Pepper Punch.—Pound one pennyworth of dry ginger in a mortar, with 12 bird peppers, and boil this for a short time in a little water, place this in a stone jar, adding ¼ pint lime juice, strained, ¼ pint white rum, ¼ pint gin, ½ pint brandy, and sugar to taste, with 10 qt. cold water; stir the whole well together, cut a white lemon in two and throw in, tie the jar down, and place in the sun for 2 days, then bottle off, cork very tightly, and use when ripe; if this is to be kept any time, the corks should be tied with twine, or wired, or they will fly like champagne corks. This quantity is sufficient to fill 12 quart bottles.
Pinaree.—An Indian drink.
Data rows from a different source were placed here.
Relaxed structures: Mg3Sc4Al

Films of Mg3Sc4Al with (110) faces were cut to different thicknesses. Each has the bulk's composition, and bare surfaces. The in-plane lattice was held at the bulk's, and all atoms relaxed.

The (110) surface of Mg3Sc4Al (P4/mmm), 4.9 Å film, relaxed in r2SCAN (VASP):
16
Lattice="14.2683 0 0 0 4.9855 0 0 0 15.4646" pbc="T T F"
Mg 0 0 5.906
Al 7.134 0 6.156
Mg 3.632 0 6.489
Mg 10.636 0 6.489
Sc 5.675 2.493 6.694
Sc 8.594 2.493 6.694
Sc 1.567 2.493 6.844
Sc 12.701 2.493 6.844
Sc 1.567 0 8.621
Sc 12.701 0 8.621
Sc 5.675 0 8.771
Sc 8.594 0 8.771
Mg 3.632 2.493 8.976
Mg 10.636 2.493 8.976
Al 7.134 2.493 9.309
Mg 0 2.493 9.558

The (110) surface of Mg3Sc4Al (P4/mmm), 4.9 Å film, relaxed in PBEsol (VASP):
16
Lattice="14.2176 0 0 0 4.9288 0 0 0 15.4646" pbc="T T F"
Mg 0 0 5.936
Al 7.109 0 6.187
Mg 3.597 0 6.404
Mg 10.62 0 6.404
Sc 5.606 2.464 6.799
Sc 8.611 2.464 6.799
Sc 1.588 2.464 6.876
Sc 12.63 2.464 6.876
Sc 1.588 0 8.588
Sc 12.63 0 8.588
Sc 5.606 0 8.666
Sc 8.611 0 8.666
Mg 3.597 2.464 9.061
Mg 10.62 2.464 9.061
Al 7.109 2.464 9.278
Mg 0 2.464 9.528

The (110) surface of Mg3Sc4Al (P4/mmm), 7.4 Å film, relaxed in r2SCAN (VASP):
24
Lattice="14.2683 0 0 0 4.9855 0 0 0 17.9291" pbc="T T F"
Mg 0 0 6.417
Mg 3.673 0 6.429
Mg 10.595 0 6.429
Al 7.134 0 6.488
Sc 1.837 2.493 6.58
Sc 5.538 2.493 6.571
Sc 8.73 2.493 6.571
Sc 12.432 2.493 6.58
Sc 1.831 0 8.965
Sc 5.439 0 8.965
Sc 8.829 0 8.965
Sc 12.437 0 8.965
Mg 0 2.493 8.965
Mg 3.656 2.493 8.965
Al 7.134 2.493 8.965
Mg 10.612 2.493 8.965
Sc 1.837 2.493 11.349
Sc 12.432 2.493 11.349
Al 7.134 0 11.441
Sc 5.538 2.493 11.358
Sc 8.73 2.493 11.358
Mg 0 0 11.512
Mg 3.673 0 11.5
Mg 10.595 0 11.5

The (110) surface of Mg3Sc4Al (P4/mmm), 7.4 Å film, relaxed in PBEsol (VASP):
24
Lattice="14.2176 0 0 0 4.9288 0 0 0 17.9291" pbc="T T F"
Mg 0 0 6.44
Mg 3.668 0 6.45
Mg 10.55 0 6.45
Al 7.109 0 6.543
Sc 1.833 2.464 6.631
Sc 5.524 2.464 6.608
Sc 8.693 2.464 6.608
Sc 12.385 2.464 6.631
Sc 1.822 0 8.965
Sc 5.413 0 8.965
Sc 8.805 0 8.965
Sc 12.396 0 8.965
Mg 0 2.464 8.965
Mg 3.648 2.464 8.965
Al 7.109 2.464 8.965
Mg 10.569 2.464 8.965
Sc 1.833 2.464 11.299
Sc 5.524 2.464 11.321
Sc 8.693 2.464 11.321
Sc 12.385 2.464 11.299
Al 7.109 0 11.386
Mg 0 0 11.489
Mg 3.668 0 11.479
Mg 10.55 0 11.479

The (110) surface of Mg3Sc4Al (P4/mmm), 9.9 Å film, relaxed in r2SCAN (VASP):
32
Lattice="14.2683 0 0 0 4.9855 0 0 0 20.3937" pbc="T T F"
Mg 0 0 6.324
Mg 3.714 0 6.314
Mg 10.554 0 6.314
Al 7.134 0 6.374
Sc 1.849 2.493 6.57
Sc 5.573 2.493 6.634
Sc 8.695 2.493 6.634
Sc 12.419 2.493 6.57
Sc 1.867 0 8.818
Sc 12.401 0 8.818
Sc 5.461 0 8.901
Sc 8.807 0 8.901
Mg 0 2.493 9.027
Mg 3.632 2.493 9.036
Mg 10.636 2.493 9.036
Al 7.134 2.493 9.109
Al 7.134 0 11.285
Mg 0 0 11.366
Mg 3.632 0 11.357
Mg 10.636 0 11.357
Sc 5.461 2.493 11.492
Sc 8.807 2.493 11.492
Sc 1.867 2.493 11.575
Sc 12.401 2.493 11.575
Sc 1.849 0 13.823
Sc 5.573 0 13.76
Sc 8.695 0 13.76
Sc 12.419 0 13.823
Al 7.134 2.493 14.019
Mg 0 2.493 14.07
Mg 3.714 2.493 14.08
Mg 10.554 2.493 14.08

The (110) surface of Mg3Sc4Al (P4/mmm), 9.9 Å film, relaxed in PBEsol (VASP):
32
Lattice="14.2176 0 0 0 4.9288 0 0 0 20.3937" pbc="T T F"
Mg 0 0 6.303
Mg 3.7 0 6.324
Mg 10.517 0 6.324
Al 7.109 0 6.412
Sc 1.83 2.464 6.654
Sc 5.556 2.464 6.702
Sc 8.662 2.464 6.702
Sc 12.388 2.464 6.654
Sc 1.849 0 8.788
Sc 12.368 0 8.788
Sc 5.444 0 8.898
Sc 8.774 0 8.898
Mg 0 2.464 9.079
Mg 3.61 2.464 9.073
Al 7.109 2.464 9.139
Mg 10.608 2.464 9.073
Mg 0 0 11.315
Mg 3.61 0 11.32
Al 7.109 0 11.255
Mg 10.608 0 11.32
Sc 5.444 2.464 11.496
Sc 8.774 2.464 11.496
Sc 1.849 2.464 11.605
Sc 12.368 2.464 11.605
Sc 1.83 0 13.74
Sc 5.556 0 13.691
Sc 8.662 0 13.691
Sc 12.388 0 13.74
Al 7.109 2.464 13.981
Mg 0 2.464 14.091
Mg 3.7 2.464 14.069
Mg 10.517 2.464 14.069

The (110) surface of Mg3Sc4Al (P4/mmm), 12.3 Å film, relaxed in r2SCAN (VASP):
40
Lattice="14.2683 0 0 0 4.9855 0 0 0 22.8582" pbc="T T F"
Mg 0 0 6.285
Mg 3.729 0 6.352
Al 7.134 0 6.424
Mg 10.539 0 6.352
Sc 1.845 2.493 6.49
Sc 12.424 2.493 6.49
Sc 5.573 2.493 6.62
Sc 8.695 2.493 6.62
Sc 1.834 0 8.798
Sc 12.435 0 8.798
Mg 0 2.493 8.927
Sc 5.466 0 8.963
Sc 8.802 0 8.963
Mg 3.621 2.493 8.958
Mg 10.647 2.493 8.958
Al 7.134 2.493 9.069
Mg 0 0 11.429
Mg 3.585 0 11.429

Grate the bitter cassava and express the juice; sift the pulp and take all the coarse remains from the sifter, say 2 pints, moisten with fresh boiled cassaripe, grate 2 sweet potatoes, put all in a jar, cover with a leaf, and leave for 3 days, when a small quantity can be drunk with water. If allowed to stand many days, this becomes a most intoxicating drink, and is much used by the Buck Indians.
Pine Drink.—The rind of 1 pineapple to a quart bottle. Pare off the rind rather thickly, place it in a stone jar, with a few cloves, and 1 qt. boiling water; let it stand 24 hours, strain and sweeten to taste, bottle and cork tightly. It is ready for use in 2-3 days.
Salmagundy.—Wash a Dutch herring, remove the flesh from the bones, and lay it in a dish; put a few slices of onion on it. Boil ½ pint vinegar, with a little allspice, ginger, and pepper; when cold, pour it over the herring.
Slip and Dip.—This is a Barbadian dish. Procure some eddoes, boil them till they will slip out of the skin readily by slightly pressing. Stew some tchad (a kind of salted herring) with butter, seasoning, &c., and eat the boiled eddoes with the stew. The two together are called “Slip and Dip,” just as with us fried salt beef and fried greens and potatoes rejoice in the name of “Bubble and Squeak.” Eddoes boiled, with butter sauce and lime juice poured over them, or with anchovy sauce, are used as vegetables.
Sorrel Drink.—This fruit grows almost wild at two seasons of the year in Demerara, and is of a very rich claret colour, and makes a delicious drink or preserve. The tops are useless, also the seeds. Sometimes the above is boiled into a thick syrup, and mixed with rum, when it is called sorrel bounce.
Sous.—Take the head of a young pig, tie it up in a very clean and thin cloth, and boil it in strong salt and water till sufficiently cooked. Then take it up and place it in an open vessel, cover it with slightly salted water. Let it remain in this for 2 hours, then take the head and remove the cloth, cut it up into delicate pieces, together with the tongue, ears, and trotters. Place all these on a large dish, with several rings of large onions, and some slices of fresh peppers; squeeze some limes till you have enough juice to fill ⅓ teacup, stir a little salt into this, fill up the cup with water, strain it, and pour over the pieces of pork; garnish with parsley, and serve cold either for breakfast or luncheon. Calf’s head treated in the same manner is equally good.